* Reading passage *
○ ○ ○ ○ ○ ○ ○

Memory problems with simple ETL in Pyspark

Patrick McCarthy Fri, 14 Apr 2017 09:10:37 -0700

Hello,

I'm trying to build an ETL job which takes in 30-100gb of text data and
prepares it for SparkML. I don't speak Scala so I've been trying to
implement in PySpark on YARN, Spark 2.1.


Despite the transformations being fairly simple, the job always fails by
running out of executor memory.

The input table is long (~6bn rows) but composed of three simple values:

#####################################################################
all_data_long.printSchema()

root
|-- id: long (nullable = true)
|-- label: short (nullable = true)
|-- segment: string (nullable = true)

#####################################################################

First I join it to a table of particular segments of interests and do an
aggregation,

#####################################################################

audiences.printSchema()

root
 |-- entry: integer (nullable = true)
 |-- descr: string (nullable = true)


print("Num in adl: {}".format(str(all_data_long.count())))

aud_str = audiences.select(audiences['entry'].cast('string'),
        audiences['descr'])

alldata_aud = all_data_long.join(aud_str,
        all_data_long['segment']==aud_str['entry'],
        'left_outer')

str_idx  = StringIndexer(inputCol='segment',outputCol='indexedSegs')

idx_df   = str_idx.fit(alldata_aud)

○ ○ ○ ○ ○ ○ ○

* Instructions to follow *
Which five fields appear in the two printed schemas of the post on PySpark memory problems, and what type does each one have?

○ ○ ○ ○ ○ ○ ○

| formula | symmetry | case | experimental value | theory | remark | result |
|---|---|---|---|---|---|---|
| hexagonal La2O3 | P-3m1, no. 164 | biaxial ε∥ = -1.5%, (0001) plane | - | r²SCAN | doubtful | mh* (harmonic average over directions) 1.355 m_0 |
| Cu3HgC | Pm-3m, no. 221 | - | - | MACE-MPA-0 (machine-learned potential) | - | average volume per atom 12.8 Å³/atom |
| anti-Ruddlesden–Popper Ca4As2O | I4/mmm | - | - | MACE-MPA-0 (machine-learned potential) | without LO-TO splitting | ω_max(Γ) 399 cm⁻¹ |
| hcp Al | P63/mmc | -1% biaxial strain in the (0001) plane | - | rVV10 | - | near-Fermi-level density of states (DOS, window half-width ≈ 0.2 eV) 0.425 states/eV per atom; average Fermi velocity 14.85 10⁵ m/s; average in-plane normal stress (+ tensile, − compressive) -0.877 GPa |
| MgCoF4 | Cmmm | - | - | PET-OMat-S (machine-learned potential) | - | lowest zone-centre optic mode frequency (negative when imaginary) 38.96 cm⁻¹ |
| WSnTe4 | P3m1, no. 156 | - | - | rVV10 | - | theoretical density 7.427 g/cc; ⟨dNN⟩ 2.899 Å; unit-cell edge length a 3.907 Å; unit-cell edge length c 13.75 Å; average distance from the Te site to its 3 nearest neighbors 2.900 Å |
| NbAs | I4_1md, no. 109 | - | volume 17.39 Å³/atom (diffraction) | optB88-vdW | - | average volume per atom 18.0 Å³/atom |
| MgCdZn2S4 | Pm, no. 6 | - | - | PBEsol | - | formation energy per atom -0.90 eV/atom |
| W3MoS4Se4 | Pmm2, no. 25 | at a pressure of 0.5 GPa | - | rev-vdW-DF2 | - | unit-cell edge length a 3.229 Å; lattice parameter b 12.62 Å; unit-cell edge length c 5.594 Å; theoretical density 7.951 g/cc; ⟨dNN⟩ 2.478 Å; shortest S–neighbor distance in the first coordination shell 2.419 Å |
| Co3PdMn2 | P3m1, no. 156 | - | - | PBE | doubtful: the cell isn't fully relaxed | average volume per atom 11.7 Å³/atom |
| Li2FeTe2 | P-4m2 | -1% biaxial strain in the (001) plane | - | LDA | not the ground state | total magnetic moment per atom 0.79 μB/atom |
| Ba2HfTaO6 | P4/mmm, no. 123 | [001] axis strained uniaxially by -1.2% | - | PET-MAD-S 1.6 (machine-learned potential) | - | total energy per atom referenced to zero strain 2.177 meV atom⁻¹; σ (uniaxial, tension positive) -4.117 GPa |
| fcc Au | - | [001] axis strained uniaxially by -0.8% | unstrained Au (Fm-3m): volume 16.96 Å³/atom (diffraction) | PET-OMat-S (machine-learned potential) | - | average volume per atom 17.9 Å³/atom |
| ordered WSe0.5Te1.5 | P3m1, no. 156 | - | - | HSE06@PBE | - | calculated energy gap 1.16 eV |
| Cs2LiInI6 | P4/mmm, no. 123 | - | - | PET-MAD-S 1.6 (machine-learned potential) | - | Hill shear modulus 8.63 GPa; polycrystalline Young's modulus (Hill) 21.29 GPa; C11 36.18 GPa; C12 6.45 GPa; C13 4.97 GPa; C33 19.70 GPa |
| La2ScAlO6 | R-3 | +1% uniaxial strain along [1-100] | - | HSE03 | - | calculated min. direct gap 5.339 eV |
| Pb2FeI6 | Fm-3m, no. 225 | - | - | PBE | doubtful | near-Fermi-level density of states (DOS, window half-width ≈ 0.2 eV) 0.353 states/eV per atom |
| K2CuAsCl6 | Fm-3m | on the lattice of K2CuSbCl6 | - | SevenNet-l3i5 (machine-learned potential) | - | lowest zone-centre optic mode frequency (negative when imaginary) -76.46 cm⁻¹ |
| L10 FePt | P4/mmm, no. 123 | biaxial ε∥ = +1.5%, (001) plane | - | MEAM (force field) | - | total energy per atom referenced to zero strain 3.392 meV atom⁻¹; average in-plane normal stress (+ tensile, − compressive) 2.636 GPa |
| W3MoSe6Te2 | P-6m2 | - | - | rev-vdW-DF2 | doubtful: the gap is so narrow that the bands may be inverted | CBM effective mass 0.76 m_0 |
| LaYIn2O6 | P3m1 | - | - | HSE06@PBE | - | calculated min. direct gap 2.877 eV |
| SrPbTi2O6 | P4/mmm | at 6 GPa | - | r²SCAN | doubtful | CBM effective mass 0.65 m_0 |
| Tm2Co3Al9 | Cmcm, no. 63 | - | - | PBE | - | average volume per atom 15.6 Å³/atom |
| WSiC2 | P3m1, no. 156 | under biaxial strain of +2.25% in the (0001) plane, other dimensions fixed | - | PBEsol | - | ⟨dNN⟩ 1.960 Å; shortest C–neighbor distance in the first coordination shell 1.915 Å; longest C bond length in the first coordination shell 2.110 Å |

We ran r²SCAN on CaNi2AlGa (space group I-4m2) and found that its formation enthalpy is -0.40 eV per atom.
When Ti<sub>2</sub>Al<sub>2</sub>WRu<sub>3</sub> (space group P4mm) is calculated with rMS-RPBEl, the formation enthalpy is -0.53 eV per atom.
When SnSi<sub>3</sub>Te<sub>8</sub> (space group C2) is calculated with MACE-MPA-0 (machine-learned potential), the formation enthalpy is -0.07 eV per atom.
We ran r²SCAN on SrPtS2O (space group Cmcm) and found that its formation enthalpy is -1.18 eV per atom.
When Hg<sub>8</sub>S<sub>6</sub>TeSe (space group Pm) is calculated with r²SCAN (remark: doubtful: two programs disagree under PBEsol), the formation enthalpy is -0.18 eV per atom.
When BeAu<sub>2</sub>GeSe<sub>4</sub> (space group Ama2) is calculated with r²SCAN-L (remark: doubtful: it includes the strain energy of another functional's geometry), the formation enthalpy is -0.14 eV per atom.
We ran MACE-MPA-0 (machine-learned potential) on CsAuTe (space group Cmcm) and found that its formation enthalpy is -0.72 eV per atom.
We ran AM05 on Ca4Hf3O10 (space group I4/mmm) (remark: doubtful: it includes the strain energy of another functional's geometry) and found that its formation enthalpy is -3.29 eV per atom.
We ran r²SCAN on Cs<sub>2</sub>Cu<sub>2</sub>ZrTe<sub>4</sub> (space group C222) and found that its formation enthalpy is -0.92 eV per atom.
When LaMoO<sub>4</sub> (space group I4<sub>1</sub>/amd) is calculated with HSE (remark: doubtful: it includes the strain energy of another functional's geometry), the formation enthalpy is -2.67 eV per atom.
When Hf<sub>2</sub>Ti<sub>4</sub>NiSb (space group Pm) is calculated with HSE, the formation enthalpy is -0.18 eV per atom.
When LiS (space group Fm-3m) is calculated with GGA-PBEsol, the formation enthalpy is -0.55 eV per atom.
We ran vdW-DF3-opt2 on Cd<sub>3</sub>HgS<sub>2</sub>Se<sub>2</sub> (space group R3m) (remark: doubtful: it includes the strain energy of another functional's geometry) and found that its formation enthalpy is -0.49 eV per atom.
We ran SevenNet-l3i5 (machine-learned potential) on Co<sub>4</sub>Cu<sub>3</sub> (space group R-3m) and found that its formation enthalpy is 0.03 eV per atom.
When Ba<sub>2</sub>CaSe<sub>3</sub> (space group P-3m1) is calculated with GGA-PBEsol, the formation enthalpy is -2.03 eV per atom.
When Mo3Ir (space group Pm-3n) is calculated with RPA@r²SCAN, the formation enthalpy is -0.11 eV per atom.
We ran PET-OMAD-S+D3(BJ) (machine-learned potential) on SrTl2P2 (space group P63/mmc) and found that its formation enthalpy is -0.37 eV per atom.
We ran GAM on BaSrCl<sub>4</sub> (space group P4/mmm) and found that its formation enthalpy is -2.47 eV per atom.
We ran AM05 on BaHSeBr (space group P6<sub>3</sub>mc) and found that its formation enthalpy is -1.46 eV per atom.
We ran r²SCAN on U<sub>2</sub>Cu<sub>4</sub>Bi<sub>5</sub> (space group I4/mmm) (remark: not the ground state) and found that its formation enthalpy is -0.01 eV per atom.
When Fe<sub>2</sub>ZrSn<sub>2</sub> (space group I4/mmm) is calculated with AM05 (remark: doubtful: it includes the strain energy of another functional's geometry), the formation enthalpy is 0.03 eV per atom.
When BaZnGa2Ge (space group F222) (F222 order) is calculated with PET-OMat-S (machine-learned potential), the formation enthalpy is -0.37 eV per atom.
When NbMoCo10 (space group R-3) is calculated with r²SCAN-L (remark: doubtful: it includes the strain energy of another functional's geometry), the formation enthalpy is 0.09 eV per atom.
We ran GGA-PBEsol on TiMn<sub>4</sub>In (space group F-43m) and found that its formation enthalpy is -0.09 eV per atom.
When FeHfF<sub>6</sub> (space group R-3) is calculated with vdW-DF-cx (remark: doubtful: it includes the strain energy of another functional's geometry), the formation enthalpy is -3.14 eV per atom.
When SrGeF (space group R-3m) is calculated with PET-MAD-S 1.6 (machine-learned potential), the formation enthalpy is -2.39 eV per atom.
We ran r²SCAN on MgVN2 (space group R-3m) (spins ferromagnetic) (remark: doubtful) and found that its formation enthalpy is -1.17 eV per atom.
When YCo<sub>2</sub>Mg<sub>3</sub> (space group P6/mmm) is calculated with r²SCAN, the formation enthalpy is 0.19 eV per atom.
We ran r²SCAN on Ru2RhNiAl4 (space group P4mm) and found that its formation enthalpy is -0.84 eV per atom.
When BeHg<sub>5</sub>S<sub>4</sub>Te<sub>2</sub> (space group P3m1) is calculated with GGA-PBEsol, the formation enthalpy is -0.23 eV per atom.
When NbNi<sub>7</sub> (space group P-6m2) is calculated with RPA@r²SCAN (remark: doubtful: it includes the strain energy of another functional's geometry), the formation enthalpy is -0.07 eV per atom.
When UPt<sub>2</sub>In (space group Fm-3m) is calculated with MACE-MPA-0 (machine-learned potential) (remark: not the ground state), the formation enthalpy is -0.58 eV per atom.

○ ○ ○ ○ ○ ○ ○

* Written answer *
- id: long
- label: short
- segment: string
- entry: integer
- descr: string